Simultaneous joint and bone prediction.
In general, input characters can vary significantly in terms of structure, number and geometry of moving parts. Figure 4 shows examples of 3D models of characters rigged by artists from our collection. A single template or a fixed set of joints cannot capture such variability. Our method predicts a set of joints tailored for the input character. In addition, since the connectivity of joints is not known beforehand, and since simple connectivity heuristics based on Euclidean distance easily fail (Figure 5), our method also predicts bone segments to connect the joints. Finally, since joint and bone predictions are not independent of each other, our method simultaneously learns to extract both through a shared stack of encoder-decoder modules, shown in Figure 3. The stack of modules progressively refines the simultaneous prediction of bones and joints in a coarse-to-fine manner.
Input shape representation.
Our input 3D models are in the form of polygon mesh soups with varying topology, number of connected components, and resolution. To process them, we need to convert them into a representation that can be processed by deep networks. Our choices of deep network and input shape representation were motivated by the fact that the target property we wish to predict, i.e., the animation skeleton, predominantly lies in the interior of the shape. A volumetric network is well suited for this task due to its ability to make predictions away from the 3D model surface. In the context of shape reconstruction, volumetric networks [35, 69, 47] usually discretize the shape into a set of binary voxels that may lose surface detail. Following , we instead use an implicit shape representation, namely Signed Distance Function (SDF), as input to our volumetric network. In addition, we found that additional geometric cues in the form of surface curvature, shape diameter, and mesh vertex density were also useful for our task. The choice of these particular geometric cues were motivated by the following observations: (a) joints are usually located near surface protrusions (e.g. knees, elbows) or concave regions (e.g., neck); principal surface curvatures are useful to characterize such areas, especially in high-resolution meshes, (b) local shape diameter  changes drastically at joints where limbs are connected (e.g., hip joint); in addition, a part with constant shape diameter is usually rigged with a single bone, and (c) artist-designed 3D meshes usually include more mesh vertices near joints to promote smoother skinning and deformations; thus, local vertex density can also help to reveal joints. We found that a combination of these geometric cues with the SDF representation yielded the best accuracy in skeleton prediction.

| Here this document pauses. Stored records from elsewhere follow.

First-principles data

According to ωB97M-V//ωB97X-D3(BJ), the gas-phase dissociative ionization e⁻ + Si(iBu)Cl3 → SiCl3⁺ + iBu + 2 e⁻ (remark: not checked against measurements) has a thermochemical threshold Eth(0 K) of 11.72 eV.
At the CCSD(T)//ωB97X-D3(BJ) level, F⁺ fragment ion production via e⁻ + SnHF → SnH + F⁺ + 2e⁻ in the gas phase (remark: not checked against measurements) shows a thermochemical threshold Eth(0 K) of 22.27 eV.
According to ωB97M-V//ωB97X-D3(BJ), electron-impact cracking of ZrF2(OH) gas to ZrF(OH)⁺ + F + 2e⁻ (remark: not checked against measurements) has a thermochemical threshold Eth(0 K) of 13.55 eV.
At the ωB97M-V//ωB97X-D3(BJ) level, the gas-phase dissociative ionization e⁻ + InMe(SH) → InMe⁺ + SH + 2 e⁻ (remark: not checked against measurements) shows a thermochemical threshold Eth(0 K) of 9.23 eV.
At the ωB97M-V//ωB97X-D3(BJ) level, the gas-phase ion-pair formation e⁻ + SnCl3(StBu) → SnCl2(StBu)⁺ + Cl⁻ + e⁻ (remark: not checked against measurements) shows a thermochemical threshold Eth(0 K) of 7.62 eV.
According to B2GP-PLYP-D3(BJ)//ωB97X-D3(BJ), the gas-phase dissociative electron attachment e⁻ + SiCl3(OSiH3) → SiCl3 + SiH3O⁻ (remark: not checked against measurements) has a thermochemical threshold Eth(0 K) of 2.61 eV.
At the ωB97M-V//ωB97X-D3(BJ) level, the gas-phase ion-pair formation e⁻ + SiH3(Me-amd) → SiH2(Me-amd)⁺ + H⁻ + e⁻ (Me-amd: N,N'-dimethylacetamidinato) (remark: not checked against measurements) shows a thermochemical threshold Eth(0 K) of 7.42 eV.
At the r2SCAN-D4//ωB97X-D3(BJ) level, the electron-induced heterolytic cleavage SnF2(OH)2 → SnF(OH)2⁺ + F⁻ in the gas phase (remark: not checked against measurements) shows a thermochemical threshold Eth(0 K) of 10.10 eV.
According to CCSD(T)//ωB97X-D3(BJ), the gas-phase dissociative ionization e⁻ + Zn(nPr) → Zn + nPr⁺ (rearranged) + 2 e⁻ (remark: not checked against measurements) has a thermochemical threshold Eth(0 K) of 7.86 eV.
At the ωB97M-V//ωB97X-D3(BJ) level, electron-impact cracking of RuOCl gas to RuCl⁺ + O + 2e⁻ (remark: not checked against measurements; a ground state's spin is unsure) shows a thermochemical threshold Eth(0 K) of 12.67 eV.
According to PBE0-D3(BJ)//ωB97X-D3(BJ), dissociative electron ionisation of an isolated SnF4(CO) molecule into SnF4⁺, neutral CO and 2 outgoing electrons (remark: not checked against measurements) has a thermochemical threshold Eth(0 K) of 14.10 eV.
At the CCSD(T)//ωB97X-D3(BJ) level, the electron-induced heterolytic cleavage Sc(SiH3)Cl2 → Sc(SiH3)Cl⁺ + Cl⁻ with isomerization of the cation in the gas phase (remark: not checked against measurements) shows a thermochemical threshold Eth(0 K) of 8.40 eV.
At the CCSD(T)//ωB97X-D3(BJ) level, F⁺ fragment ion production via e⁻ + TeOF4 → TeOF3 + F⁺ + 2e⁻ in the gas phase (remark: not checked against measurements) shows a thermochemical threshold Eth(0 K) of 20.81 eV.
According to CCSD(T)//ωB97X-D3(BJ), the gas-phase ion-pair formation e⁻ + Si(OH)2(OEt) → Si(OH)(OEt)⁺ + OH⁻ + e⁻ (remark: not checked against measurements) has a thermochemical threshold Eth(0 K) of 10.32 eV.
According to B2GP-PLYP-D3(BJ)//ωB97X-D3(BJ), the gas-phase dissociative electron attachment e⁻ + TaCl4(OSiMe3) → TaCl3(OSiMe3) + Cl⁻ (remark: not checked against measurements) has a thermochemical threshold Eth(0 K) of 0.58 eV.
At the PBE0-D3(BJ)//ωB97X-D3(BJ) level, the gas-phase dissociative ionization e⁻ + SnCl4 → SnCl3 + Cl⁺ + 2 e⁻ (remark: not checked against measurements) shows a thermochemical threshold Eth(0 K) of 16.45 eV.
At the r2SCAN-D4//ωB97X-D3(BJ) level, the gas-phase dissociative ionization e⁻ + MeCHO → CH2CHO⁺ (rearranged) + H + 2 e⁻ (parent molecule: acetaldehyde) shows a thermochemical threshold Eth(0 K) of 13.09 eV.
At the ωB97M-V//ωB97X-D3(BJ) level, the gas-phase dissociative ionization e⁻ + Ti(NHMe)4 → Ti(NHMe)3⁺ + NHMe + 2 e⁻ (remark: not checked against measurements) shows a thermochemical threshold Eth(0 K) of 9.30 eV.
At the PBE0-D3(BJ)//ωB97X-D3(BJ) level, the gas-phase dissociative electron attachment e⁻ + SiF(OH)2 → Si(OH)2 + F⁻ (remark: not checked against measurements) shows a thermochemical threshold Eth(0 K) of 1.34 eV.
At the B2GP-PLYP-D3(BJ)//ωB97X-D3(BJ) level, the electron-induced heterolytic cleavage O3 → O2⁺ + O⁻ in the gas phase (parent molecule: ozone) (remark: not checked against measurements) shows a thermochemical threshold Eth(0 K) of 10.96 eV.
At the CCSD(T)//ωB97X-D3(BJ) level, the gas-phase dissociative ionization e⁻ + SnMe3I → SnMe2I⁺ + CH3 + 2 e⁻ (remark: not checked against measurements) shows a thermochemical threshold Eth(0 K) of 9.73 eV.
According to PBE0-D3(BJ)//ωB97X-D3(BJ), the gas-phase dissociative ionization e⁻ + AlMeCl → AlCl + CH3⁺ + 2 e⁻ (remark: not checked against measurements) has a thermochemical threshold Eth(0 K) of 11.56 eV.
According to PBE0-D3(BJ)//ωB97X-D3(BJ), the gas-phase dissociative ionization e⁻ + EtCpH → C6H7⁺ (SMILES [CH2]C1=CC=CC1) + CH3 + 2 e⁻ (parent molecule: 1-ethylcyclopentadiene) has a thermochemical threshold Eth(0 K) of 9.79 eV.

Apart from the geometry of the input 3D model, our method also optionally takes as input a single input parameter controlling the desired granularity, or level-of-detail of the output skeleton. The reason for allowing user control is that the choice of animations skeleton often depends on the task. For example, modeling crowds of characters observed from a distant camera usually does not require rigging small parts or extremities, such as fingers, ears and so on, since the animation of these parts would not be noticeable and would also cause additional computational overhead. In other applications, such as first-person VR environments or game environments, rigging such parts is more important. We also observed this kind of variance also in our training dataset (Figure 4, right column): the skeletons of similar 3D models of characters differ especially near small parts (e.g., foot, nose, and so on). Dealing with this variance is also important for learning; training with inconsistent skeletons worsens the accuracy in the joint and bone prediction. By conditioning our predictions on an input parameter capturing the desired minimum diameter of parts to be rigged, training converged faster and yielded skeletons closer to the ones created by artists. We also experimented with conditioning our architecture on other parameters, such as desired minimum or average spacing between joints, yet we did not find any significant improvements. At test time, the user can interactively change the input parameter or just use the default value, which tends to produce a moderately coarse skeleton.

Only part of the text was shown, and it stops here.